We’ve known for several months that Christian and I were going to be in D.C. this past weekend for the baptism of our new godson, and percolating in the back of my mind was, “Well, we’re not there to sight see, but maybe we can do one thing, and if that’s the case, I know what I want to do. I want to at least see a space shuttle!”

But I knew I needed to be available to my cousin, so it wasn’t until Friday afternoon, as I was frantically shoving groceries into the refrigerator and prepping for a mountain of cooking to keep the kids and their weekend caregiver in food while we were gone, that she called and confirmed there was time on Saturday afternoon for us all to meet out at Dulles.

Visiting the air and space museum evoked many thoughts and emotions, and I will probably process at least one more of those on this blog, but today is for the space shuttle. I’ve been a complete sucker for space as long as I can remember, from stargazing to Star Wars to E. T. and Star Trek. I nearly cried when got my bearings in the museum and caught sight of the nose cone peeking from the space wing.
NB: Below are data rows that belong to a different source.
amorphous Si3N4 with 4.3 NH2 and 4.3 NH per nm², reaction N-H* + Hf(MeCp)2Me2 → N-Hf(MeCp)Me2* + MeCpH (Hf(MeCp)2Me2 = dimethylbis(methylcyclopentadienyl)hafnium), 2.33 nm² cell, gas at 10 Pa
functional: transition-state theory on optB88-vdW//r2SCAN+rVV10
remark: r2SCAN+rVV10 missed its lab check on sticking probabilities; its edge-sharing tetrahedra may be unusually reactive; one patch of a glass that a learned potential made; the slab has a lower form; with estimated vibrations
lg(r_net / s⁻¹) per site, competing pathways excluded, T = 150 °C: -12.7
lg(r_net / s⁻¹) per site, competing pathways excluded, T = 250 °C: -10.9
lg(r_net / s⁻¹) per site, competing pathways excluded, T = 350 °C: -9.7
lg(r_net / s⁻¹) per site, competing pathways excluded, T = 450 °C: -8.8

amorphous SiO2 with 4.1 OH per nm², reaction O-H* + MoOCl4 → O-MoOCl3* + HCl at a full inhibitor layer of acetic acid (bound by AcOH + OH* → C2H3O2* + H2O; 3.4 per nm²), 1.45 nm² cell, gas at 10 Pa
functional: transition-state theory on optB88-vdW//r2SCAN+rVV10
remark: not checked against measurements; an unconfirmed saddle; one patch of a glass that a learned potential made; the separated products may be too high; the slab has a lower form; with estimated vibrations
lg(r_net / s⁻¹) per site, competing pathways excluded, T = 250 °C: -13.8
lg(r_net / s⁻¹) per site, competing pathways excluded, T = 400 °C: -10.9
lg(r_net / s⁻¹) per site, competing pathways excluded, T = 550 °C: -9.1

bare W(110) surface, reaction HfCp(NMe2)3 → C11H22HfN3* + H* (by C-H scission; HfCp(NMe2)3 = (cyclopentadienyl)tris(dimethylamido)hafnium) at a full inhibitor layer of butyl(dimethylamino)dimethylsilane (bound by SiMe2(nBu)(NMe2) → SiC8H20N* + ½ H2; 2.0 per nm²), less one molecule per cell,, supercell area 1.48 nm², p_gas = 10 Pa
functional: transition-state theory on optB88-vdW//r2SCAN+rVV10
remark: not checked against measurements; assumes that the H is carried off; from a constrained structure, not a true saddle; the top may be a constrained point on the way into the layer; with estimated vibrations
lg(r_net / s⁻¹) per site, competing pathways excluded, T = 150 °C: 3.7
lg(r_net / s⁻¹) per site, competing pathways excluded, T = 250 °C: 1.7
lg(r_net / s⁻¹) per site, competing pathways excluded, T = 350 °C: 0.4

bare Ru(0001), reaction Ru(C6H6)(chd) → Ru(chd)* + C6H6* (Ru(C6H6)(chd) = (benzene)(1,3-cyclohexadiene)ruthenium) at a full inhibitor layer of (dimethylamino)trimethylsilane (bound by SiMe3(NMe2) → SiC5H14N* + ½ H2; 1.9 per nm²), 1.57 nm² cell, gas at 10 Pa
functional: transition-state theory on rev-vdW-DF2//r2SCAN+rVV10
remark: not checked against measurements; from a constrained structure, not a true saddle; the inhibitors move aside, over an unknown barrier; the product can fall back, so it assumes a further step that takes 1 s; the top may be a constrained point on the way into the layer; with estimated vibrations
lg(r_net / s⁻¹) per site, competing pathways excluded, T = 150 °C: -3.4
lg(r_net / s⁻¹) per site, competing pathways excluded, T = 250 °C: -5.4
lg(r_net / s⁻¹) per site, competing pathways excluded, T = 350 °C: -6.8

amorphous Al2O3 with 7.2 OH per nm², reaction [C4H10O3P]* + Ru(tmm)(CO)3 → [C4H10O3P]Ru(tmm)(CO)2* + CO (Ru(tmm)(CO)3 = tricarbonyl(trimethylenemethane)ruthenium) at a full inhibitor layer of butylphosphonic acid (bound by BuPO3H2 + OH* → PC4H10O3* + H2O; 5.4 per nm²), less one molecule per cell,, 1.11 nm² cell, gas at 10 Pa
functional: transition-state theory on optB88-vdW//r2SCAN+rVV10
remark: not checked against measurements; one patch of a glass that a learned potential made; the reference layer relaxed to a lower form; the slab has a lower form; with estimated vibrations
lg(r_net / s⁻¹) per site, competing pathways excluded, T = 150 °C: -11.9
lg(r_net / s⁻¹) per site, competing pathways excluded, T = 250 °C: -9.8
lg(r_net / s⁻¹) per site, competing pathways excluded, T = 350 °C: -8.4

OH-terminated amorphous HfO2 (6.7 OH nm⁻²), reaction O-H* + Hf(NMe2)4 → O-Hf(NMe2)3* + HNMe2 (Hf(NMe2)4 = tetrakis(dimethylamido)hafnium) at a full inhibitor layer of hexanethiol (bound by HexSH + OH* → C6H13S* + H2O; 4.2 per nm²), less one molecule per cell,, supercell area 1.19 nm², p_gas = 10 Pa
functional: transition-state theory on optB88-vdW//r2SCAN+rVV10
remark: not checked against measurements; an unconfirmed saddle; one patch of a glass that a learned potential made; the separated products may be too high; with estimated vibrations
lg(r_net / s⁻¹) per site, competing pathways excluded, T = 150 °C: -9.1
lg(r_net / s⁻¹) per site, competing pathways excluded, T = 250 °C: -8.7
lg(r_net / s⁻¹) per site, competing pathways excluded, T = 350 °C: -8.5

bare Cu(111) surface, reaction C4H10O3P* → C4H9* + HO3P* at a full inhibitor layer of butylphosphonic acid (bound by BuPO3H2 → PC4H10O3* + ½ H2; 5.4 per nm²), in-plane cell area 1.48 nm²
functional: transition-state theory on optB88-vdW//r2SCAN+rVV10
remark: r2SCAN+rVV10 missed its lab check on layers' densities and losses; a higher saddle may lie on the way; a surface atom is also pulled from its site; faster ways of decomposing weren't searched; other bonds change too; the product can fall back, so it assumes a further step that takes 1 s; the products may lie far above their lowest places; with estimated vibrations
lg(r_net / s⁻¹) per site, competing pathways excluded, T = 150 °C: -28.9
lg(r_net / s⁻¹) per site, competing pathways excluded, T = 250 °C: -23.4
lg(r_net / s⁻¹) per site, competing pathways excluded, T = 350 °C: -19.6
lg(r_net / s⁻¹) per site, competing pathways excluded, T = 450 °C: -16.9

bare Mo(110), reaction Mo(CO)6 → Mo(CO)5* + CO* at a full inhibitor layer of butanal (bound by butanal → C4H7O* + ½ H2; 5.9 per nm²), less one molecule per cell,, 1.54 nm² cell, gas at 10 Pa
functional: transition-state theory on r2SCAN+rVV10
remark: not checked against measurements; with estimated vibrations
lg(r_net / s⁻¹) per site, competing pathways excluded, T = 150 °C: -18.1
lg(r_net / s⁻¹) per site, competing pathways excluded, T = 250 °C: -15.3
lg(r_net / s⁻¹) per site, competing pathways excluded, T = 350 °C: -13.4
DFT results

Calculations on Ge1 Sc1 Te3 [P21/m] with r2SCAN+rVV10 yield an elastic modulus c44 of 18.9 GPa, an elastic modulus c55 of 11.0 GPa, an elastic modulus c66 of 1.0 GPa, an elastic modulus c15 of -1.8 GPa, an elastic modulus c25 of -5.2 GPa and an elastic modulus c35 of 4.0 GPa.
With r²SCAN, we obtain for ScRuCuZn [Pmmm] an elastic modulus c11 of 180 GPa, an elastic modulus c12 of 133 GPa, an elastic modulus c13 of 123 GPa, an elastic modulus c22 of 203 GPa, an elastic modulus c23 of 90.1 GPa and an elastic modulus c33 of 213 GPa.
With r²SCAN, we obtain for B3 Fe8 Si2 [Pmmn] an elastic modulus c44 of 99.8 GPa, an elastic modulus c55 of 145 GPa and an elastic modulus c66 of 139 GPa.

Throughout the afternoon, whenever my cousin and her husband needed to take care of the baby or the preschooler, I returned to that hangar to marvel, to try to memorize what it felt like to inhabit the same place.

I thought I was prepared for the size, but I wasn’t. It was so big. When I finally made it around to the back and the main engines, it was hard to process that what I was seeing were the small engines, compared to the boosters that take center stage during liftoff.

And then, it didn’t look like I expected it to look. From a distance, on a launch pad, on touchdown, the shuttles looked black and white, but up close most of that black is gray, the tiles fading as they get older. And the patchwork of small panels contains lots of text—each tile unique to that specific spot.

The white siding looks not like ceramic or painted metal, as I’d expected, but like…potholders.

Up close, the space shuttle looks like it’s made of papier mache. The tips of the wings reminded me of those fold-up cars they give the kids at Steak and Shake. And this is what went to space!

Look at those vertical tiles below the engine. Doesn’t that look like cardboard????

I crashed three different docent tours over the course of the afternoon, learning new things every time. I couldn’t stop taking pictures.

New bucket list: someday, get to see the inside of one.